In an interview with the Sunday Business Post, Ms O’Rorke described how she had broken down after seven hours of questioning by gardaí.
“The questions were getting more serious. I was starting to get concerned because the gardaí were relaying things that other people had said in their statements. I realised that there were lots of people being interviewed.
“When Bernadette was making her plans, we all agreed that we would not say who was with her at the end. We wanted to respect her because she was willing to make that ultimate sacrifice, but then it got serious and I couldn’t continue with that lie. I knew it was time to tell the truth,” she said.

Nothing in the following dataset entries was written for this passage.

ML-r2SCAN predicts that Ca$_{2}$TiO$_{4}$ [Pbam] has an electronic part of the relative permittivity at the r²SCAN level of 4.3.
ML-r²SCANh predicts that ordered Zr$_{0.75}$Ti$_{0.25}$O$_{2}$ [P$\bar{4}$3m] has a high-frequency relative permittivity of 5.1.
ML-HSE06 gives SrTe3 [P-421m] a high-frequency relative permittivity of 11.
ML-r2SCAN predicts that Sr$_{2}$Ca$_{2}$HfSnO$_{8}$ [Pnma] has an electronic part of the relative permittivity at the r²SCAN level of 3.7.
ML-HSE06 predicts that BaVO$_{3}$ [C222$_{1}$] has a high-frequency relative permittivity of 5.2.
ML-r²SCAN and r²SCAN+rVV10 gives AgPb$_{2}$PaS$_{5}$ [P$\bar{4}$m2] a high-frequency relative permittivity of 9.
ML-HSE06 predicts that Ti$_{3}$Pt$_{4}$Sb$_{4}$ [I$\bar{4}$2m] has a high-frequency relative permittivity of 16.
ML-HSE06 gives CoSb2F12 [C2] a high-frequency relative permittivity of 2.2.
ML-r2SCAN predicts that LiAt·H$_{2}$O [Pmma] has a high-frequency relative permittivity of 3.4.
ML-HSE06 gives Fe$_{2}$GeO$_{5}$ [Pbcm] a high-frequency relative permittivity of 4.2.
ML-HSE06 gives K$_{8}$Pr$_{8}$SnGe$_{7}$S$_{32}$ [C2/c] a high-frequency relative permittivity of 4.8.
ML-r2SCAN predicts that Mg$_{3}$ZnSb$_{2}$S$_{4}$N$_{8}$ [P2$_{1}$] has an electronic part of the relative permittivity at the r²SCAN level of 5.1.
ML-r2SCAN gives SrAl$_{10}$Se$_{10}$S$_{6}$ [R3m] an electronic part of the relative permittivity at the r²SCAN level of 5.4.
ML-r2SCAN gives CeSbS$_{3}$ [P2$_{1}$2$_{1}$2$_{1}$] an electronic part of the relative permittivity at the r²SCAN level of 9.
ML-HSEsol predicts that Y$_{2}$AgCuO$_{4}$ [I4mm] has a high-frequency relative permittivity of 4.3.
ML-r2SCAN gives Sr$_{6}$Ho$_{2}$Zr$_{2}$S$_{2}$O$_{17}$ [Pc] a high-frequency relative permittivity of 3.9.
ML-r2SCAN predicts that Li$_{2}$BaBr$_{4}$ [Pbam] has an electronic part of the relative permittivity at the r²SCAN level of 3.1.
ML-r²SCAN and r²SCAN+rVV10 predicts that C$_{16}$H$_{12}$CoN$_{8}$ [Pmn2$_{1}$] has a high-frequency relative permittivity of 3.0.
ML-HSE06 gives Cs$_{3}$BiF$_{7}$ [Cm] a high-frequency relative permittivity of 2.3.
ML-HSE06 gives AgInAl$_{4}$Te$_{8}$ [C2] a high-frequency relative permittivity of 7.5.
ML-r2SCAN gives Ca8ZrTi15O40 [Cm] an electronic part of the relative permittivity at the r²SCAN level of 4.5.
ML-r2SCAN gives ordered In$_{0.4}$Ga$_{0.6}$N [P2$_{1}$] an electronic part of the relative permittivity at the r²SCAN level of 6.5.
ML-r2SCAN predicts that SiC6P2H18Br4 [P21/c] has an electronic part of the relative permittivity at the r²SCAN level of 2.9.
ML-HSE06 gives K$_{4}$Fe$_{2}$O$_{5}$ [C2/c] a high-frequency relative permittivity of 3.0.
ML-HSE06, on the structure from r²SCAN+U gives FeScO$_{3}$ [R$\bar{3}$c] a high-frequency relative permittivity of 5.0.
ML-r2SCAN predicts that K$_{2}$Na$_{3}$P$_{3}$O$_{10}$ [C2/c] has an electronic part of the relative permittivity at the r²SCAN level of 2.3.
ML-r2SCAN gives Sn15Te2SeS12 [R-3m] an electronic part of the relative permittivity at the r²SCAN level of 21.
ML-r2SCAN predicts that CaCd$_{2}$P$_{2}$ [P$\bar{3}$m1] has a high-frequency relative permittivity of 10.
ML-r2SCAN gives KDySiO$_{4}$ [Pnma] a high-frequency relative permittivity of 2.9.
ML-r²SCAN+U and HSE06 predicts that HgSiO3 [C2/c] has a high-frequency relative permittivity of 3.3.
ML-r2SCAN predicts that WSi2O7 [P21] has a high-frequency relative permittivity of 3.2.
ML-HSE06 predicts that La$_{3}$Zn$_{3}$Sn$_{2}$SbO$_{14}$ [R3] has a high-frequency relative permittivity of 3.9.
Approximate values from a learned model for known or invented materials

crystal & system & functional & heat of solution from its element [eV] \\
\hline
body-centered tetragonal indium & dilute Y dopant & ML-r2SCAN & -1.5 \\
# Estimates from a network trained on simulations for known or invented materials

Compound	Symmetry	Theory	K/G
Pd2Rh4SnGe3 (palladium rhodium tin germanide)	P-4m2	ML-DFT-r2SCAN	3.67
Sc2Pr3B (scandium praseodymium boride)	Cmmm	ML-DFT-r2SCAN	1.78
Sr-Ir-Pd-Ga compound SrIrPdGa	R3m	ML-DFT-r2SCAN	2.47
Ca3Ni7As2	R-3m	ML-DFT-r2SCAN	2.30
Co2 Fe1 O8 P2	P-1	ML-r2SCAN+U	2.47
RbBa6Zr6V4O25	Imm2	ML-r2SCAN+U	1.66
Bi4 Ga9 Ge8 Hf9 Y3 Zn3	P1	ML-DFT-r2SCAN	1.63
Sr16Ga3Sb4RhO32	P21	ML-DFT-r2SCAN	1.83
Ti-Nb-Ga-Mo compound Ti2NbGa6Mo3	Amm2	ML-DFT-r2SCAN	1.96
Sr3InRu2O9	P63/mmc	ML-DFT-r2SCAN	2.59
Hf12Bi9W2N3	C2/m	ML-DFT-r2SCAN	1.99
C2 F3 Na1 S3	P3m1	ML-r2SCAN+rVV10	2.29
Tm3Ti	Pnma	ML-DFT-r2SCAN	1.74
Sc3TiGe2 (scandium titanium germanide)	P4/mmm	ML-DFT-r2SCAN	1.61
As3 Cu2 Li1 O10	P1	ML-r2SCAN+U	1.90
Au3 Br1 Hf1 I6	Cm	ML-r2SCAN+rVV10	2.21
In1 Ru3 Si1 V16	P4/nmm	ML-DFT-r2SCAN	2.59
As2 Ga3 Rb1 Se2	P-4m2	ML-DFT-r2SCAN	1.71
Cu3Ni7B2	R-3m	ML-DFT-r2SCAN	2.88
Ba-Sr-Ca-In compound Ba3Sr2Ca2In4	P3m1	ML-DFT-r2SCAN	1.72
K2Li2UTe4 (potassium lithium uranium telluride)	C2/m	ML-r2SCAN+rVV10	1.67
La12Y5Al3In	Cm	ML-DFT-r2SCAN	1.90
Hf2Ni2Co4B (hafnium nickel cobalt boride)	I4/mmm	ML-DFT-r2SCAN	2.22
Mo1 Np2 O10 S1	Pc	ML-DFT-r2SCAN	1.89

# Machine-learning estimates for materials that may not exist (not calculations)

Ba4MnTiO8 (Cmmm), Mn and Ti on each other's sites, charge: 0 / ML-r2SCAN+U / energy to exchange two nearby atoms 0.06 eV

Ms O’Rorke said she “broke down and told the truth” after a garda passed her a note stating they knew someone was with Ms Forde when she died.

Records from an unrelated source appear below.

ML estimates for possibly hypothetical materials:

ML-DFT (r2SCAN) predicts that CuNbO3 (C2/m, no. 12) (temperature: 300) has a mean lattice thermal conductivity with one isotope of each element at 300 K by the Boltzmann equation in r2SCAN of 2.18 W/(m K).
ML-r2SCAN+rVV10 gives FrYSe2 (R-3m, no. 166) (at T = 300 K) an isotopically pure lattice thermal conductivity of 2.84 W/(m K).
ML-DFT (r2SCAN) gives Li4ScAl3C4 (F-43m, no. 216) (temperature: 300) a mean lattice thermal conductivity with one isotope of each element at 300 K by the Boltzmann equation in r2SCAN of 18.3 W/(m K).
ML-DFT (r2SCAN) gives Ca2PN3 (P-1) (at 300 K) an isotopically pure lattice thermal conductivity of 4.0 W/(m K).
ML-r2SCAN+rVV10 predicts that UO2(HSO4)2 (P21/c) has a mean lattice thermal conductivity with one isotope of each element at 300 K by the Boltzmann equation in r2SCAN of 1.14 W/(m K).
ML-DFT (r2SCAN) gives Zn2GaO2P (P3m1, no. 156) (temperature: 300) a mean lattice thermal conductivity with one isotope of each element at 300 K by the Boltzmann equation in r2SCAN of 25.6 W/(m K).
ML-r2SCAN+rVV10 gives Hg2ZrSe2S2 (Imm2, no. 44) (at T = 300 K) an isotopically pure lattice thermal conductivity of 0.74 W/(m K).
ML-DFT (r2SCAN) predicts that BaSnV2O8 (C2/c) (at 300 K) has an isotopically pure lattice thermal conductivity of 1.53 W/(m K).
ML-r2SCAN+rVV10 predicts that GaCON (Pca21) (at 300 K) has an isotopically pure lattice thermal conductivity of 5.6 W/(m K).
ML-r2SCAN+rVV10 gives Zn3Se2S (Cc) a mean lattice thermal conductivity with one isotope of each element at 300 K by the Boltzmann equation in r2SCAN of 15.9 W/(m K).
ML-DFT (r2SCAN) gives LaAl6In2AgO14 (P-1, no. 2) a mean lattice thermal conductivity with one isotope of each element at 300 K by the Boltzmann equation in r2SCAN of 3.5 W/(m K).
ML-r2SCAN+rVV10 predicts that Zr2MnTeSe4 (Pmn2_1, no. 31) (at T = 300 K) has an isotopically pure lattice thermal conductivity of 2.08 W/(m K).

Estimates, from a fitted model

For each compound: ML-estimated room-temperature thermal conductivity [W/m·K]; ML-estimated formation enthalpy [eV/atom]
TmSbPd is 3.04 -1.19
Nb$_{0.4}$O$_{0.6}$ (space group Im$\bar{3}$m, no. 229) is 6.0 -2.55
Mn3Ge2Te6 is 1.60 -0.34
Sm$_3$AsO$_7$ is 1.68 -3.22
Ga$_2$Se$_{2.5}$S$_{0.5}$ is 1.70 -0.86
LiTlI$_2$ is 0.369 -0.98
PtTe$_{0.8}$Se$_{1.2}$ is 2.79 -0.31
AgDyS$_2$ (space group R$\bar{3}$m, no. 166) is 1.12 -1.53
Sb$_{0.04}$Co$_{0.96}$P$_3$ is 22.1 -0.44
LiY$_{0.34}$Lu$_{0.66}$F$_4$ is 4.00 -4.04
Tm$_3$GaAsP$_3$ is 2.10 -1.31
Ti2WO6 is 4.72 -2.83
CsAgI2 is 0.262 -1.07
Eu$_2$S$_2$Se is 1.92 -2.10
Hf$_{0.0448}$Zr$_{1.0752}$Sb$_{0.9}$Ir$_{0.98}$ is 7.0 -1.03
Tm$_3$Ga$_5$O$_{12}$ is 7.0 -2.95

“My lips were just sealed shut. This was about seven hours into the interview and I just said nothing. He looked at me and said, ‘Gail, was there somebody there when Bernadette died?’ I started to cry. He had a big A4 pad and he flipped it over. Written on the back in big blue handwriting was [the name]. He shoved it across the table to me and he said: ‘It’s OK Gail, we already know’.”
When she was leaving the Garda station, she said an officer told her: “Gail, you did yourself no harm in that room. But Bernadette has left a pile of shite behind her.”
Ms O’Rorke said the next time she was contacted by gardaí she was told she was being charged. It was “the most horrific day. I’ll never forget it as long as I live”.
Ms O’Rorke said her conscience was clear that she had not let her friend down. “Everyone knew what she was doing. They all knew, my conscience is clear. I never let her down.”
She said she hoped the law on assisted suicide needed to change. “Everyone says things need to change. The thing about assisted suicide is it is like abortion, or divorce. It is not for everybody, but at least let those who want it have it.
“I know the election is coming up and they don’t want to rock the boat. So I don’t know if they’ll kick it down the road to another government. Or maybe they’ll man up and see that this needs to change. Change would mean that people could pass peacefully and that they could have better structures to the decisions that they make.”